Download the 2025 FHA Loan Handbook

The short answer is yes. The Department of Housing and Urban Development, which manages the FHA loan program, allows sellers to contribute money toward the home buyer’s closing costs.

These contributions are generally limited to 6% of the sales price. Anything above 6% would be considered an “inducement to purchase” and would result in a dollar-for-dollar reduction in the sale price.

Terminology note: When buyers ask sellers to contribute money to their closing costs, it’s commonly known as a “seller concession.” But HUD refers to it more formally as an “interested party contribution.”

Sellers Can Pay Buyer Closing Costs With FHA Loans

The Federal Housing Administration (FHA) loan program is managed by the Department of Housing and Urban Development (HUD). So it is HUD that establishes the rules and requirements for this program, including seller contributions to the buyer’s closing costs.

Most of these guidelines can be found in HUD Handbook 4000.1, which is available online. Here’s what the handbook says about FHA loans, and sellers paying closing costs:

“Interested Parties refer to sellers, real estate agents, builders, developers or other parties with an interest in the transaction … Interested Parties may contribute up to 6 percent of the sales price toward the Borrower’s origination fees, other closing costs and discount points.”

The handbook goes on to explain that the 6 percent limit also includes:

  • “Interested Party” payment for interest rate buy-downs, and other payment supplements
  • Payments toward mortgage insurance for fixed-rate loans
  • Mortgage payment protection insurance
  • Payment of the borrower’s upfront mortgage insurance premium (UFMIP)

So yes, with an FHA loan the seller can pay closing costs for the buyer. They person selling the house can contribute up to 6 percent of the sale price.

Example: With an agreed-upon purchase price of $300,000, the seller could pay up to $18,000 in buyer closing costs. (Because 300,000 x .06 = 18,000.)

If a seller or other interested pay contributes more than 6 percent, it would be considered an inducement to purchase. When it comes to FHA loans, these inducements generally result in a dollar-for-dollar reduction to the purchase price, for purposes of determining the borrower’s loan-to-value (LTV) ratio. But that’s another article entirely.

Other important notes from the HUD handbook:

  • Seller contributions can be applied toward the buyer’s closing costs, but they cannot be used for the borrower’s minimum required investment (or down payment).
  • Payment of real estate agent commissions or fees, which are typically paid by the seller, is not considered to be an Interested Party Contribution.
  • “The satisfaction of a PACE lien or obligation against the Property by the property owner is not considered an Interested Party Contribution.”

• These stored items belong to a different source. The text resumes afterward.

Computed values

Within PBE, orthorhombic HfNiSi2 in Pmm2 (at 5 GPa) is found to have a computed energy band gap of 0.00 eV.

A sheet of HfNbSe4 was studied in PBEsol+SOC, where its computed energy band gap equals 0.00 eV.

Within PBE+D3(BJ), rhombohedral Al2TeSe in R3m is found to have a computed energy band gap of 0.90 eV.

Within PBEsol, rhombohedral Li2SbPO6 in R-3 is found to have a computed energy band gap of 2.32 eV.

monoclinic HfTiSn2S8 in C2/m was studied in HSE06, where its computed energy band gap equals 0.95 eV.

Experimentally, unstrained ZrO2 (P21/c) has a band gap of 5.5 eV. baddeleyite (zirconium oxide) (-0.75% biaxial strain in the (010) plane) was studied in HSE06@PBE, where its computed energy band gap equals 5.74 eV.

Within PBE, tetragonal Cu2GaN2I in I-4m2 (on the lattice of Cu2AlN2I) is found to have a computed energy band gap of 0.00 eV.

Within WC, cubic tetranickel nitride in P-43m is found to have a computed energy band gap of 0.00 eV.

monoclinic GeSi2O6 in C2 (+2.4% uniaxial strain along [001], other dimensions held) was studied in HSE06@PBE, where its computed energy band gap equals 6.64 eV.

Within HSEsol, trigonal B2NP in P3m1 is found to have a computed energy band gap of 1.10 eV.

orthorhombic TiRu3O8 in Immm (+1.6% biaxial strain in the (001) plane) was studied in PBE+D2, where its computed energy band gap equals 0.00 eV.

When ZnS (phase not stated) is measured, the band gap is 3.6 eV (300 K). hexagonal zinc(II) sulfide in P6_3mc (started as P63mc (form 1)) was studied in HSE06@PBE, where its computed energy band gap equals 3.41 eV.

In experiments on BiOI (P4/nmm), the band gap is 1.8 eV (PbFCl type, approximate). tetragonal bismuthyl iodide was studied in LDA, where its computed energy band gap equals 1.45 eV.

Ti5NbC3N3 in P3m1 (-3% uniaxial strain along [1-100]) was studied in PBEsol, where its computed energy band gap equals 0.00 eV.

Within rSCAN, orthorhombic HfTa3NbC5 in Imm2 (+1.5% biaxial strain in the (001) plane) is found to have a computed energy band gap of 0.00 eV.

Within PBE+D3(BJ), monoclinic silicon(IV) sulfide in P2_1/c (+1.5% biaxial strain in the (100) plane, other dimensions held) is found to have a computed energy band gap of 3.02 eV.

But Should You Ask for a Concession?

With an FHA loan, the seller can pay money toward the buyer’s closing costs. We’ve covered that.

But that doesn’t mean home buyers should ask for a seller concession in every scenario. This kind of thing is market-dependent. Whether or not you should ask for closing cost help with an FHA loan will largely depend on the state of your local real estate market.

Consider the difference:

  • If you’re in a sellers’ market, with limited inventory and strong demand from other buyers, the homeowner might not be willing to pay your closing costs — with FHA or any other type of mortgage loan.
  • If you’re in a buyers’ market, with plenty of housing inventory but relatively low demand, sellers will be more willing to negotiate for concessions. They’ll be more eager to land an offer.
  • And there’s a broad spectrum between these two extremes.

The point is, if you ask for more than is common in your local market, that house might slip right through your fingers. This is why it’s wise to have help from a real estate agent who is familiar with local market trends and customs. This kind of insight can go a long way.

Related: Why do some sellers avoid FHA?

Disclaimer: This article answers the question, Can sellers pay the buyer’s closing costs with FHA loans? Most of the information above was adapted from HUD Handbook 4000.1, also known as the Single Family Housing Policy Handbook. If you have questions about this topic, please refer to that official source, or visit HUD.gov for more information.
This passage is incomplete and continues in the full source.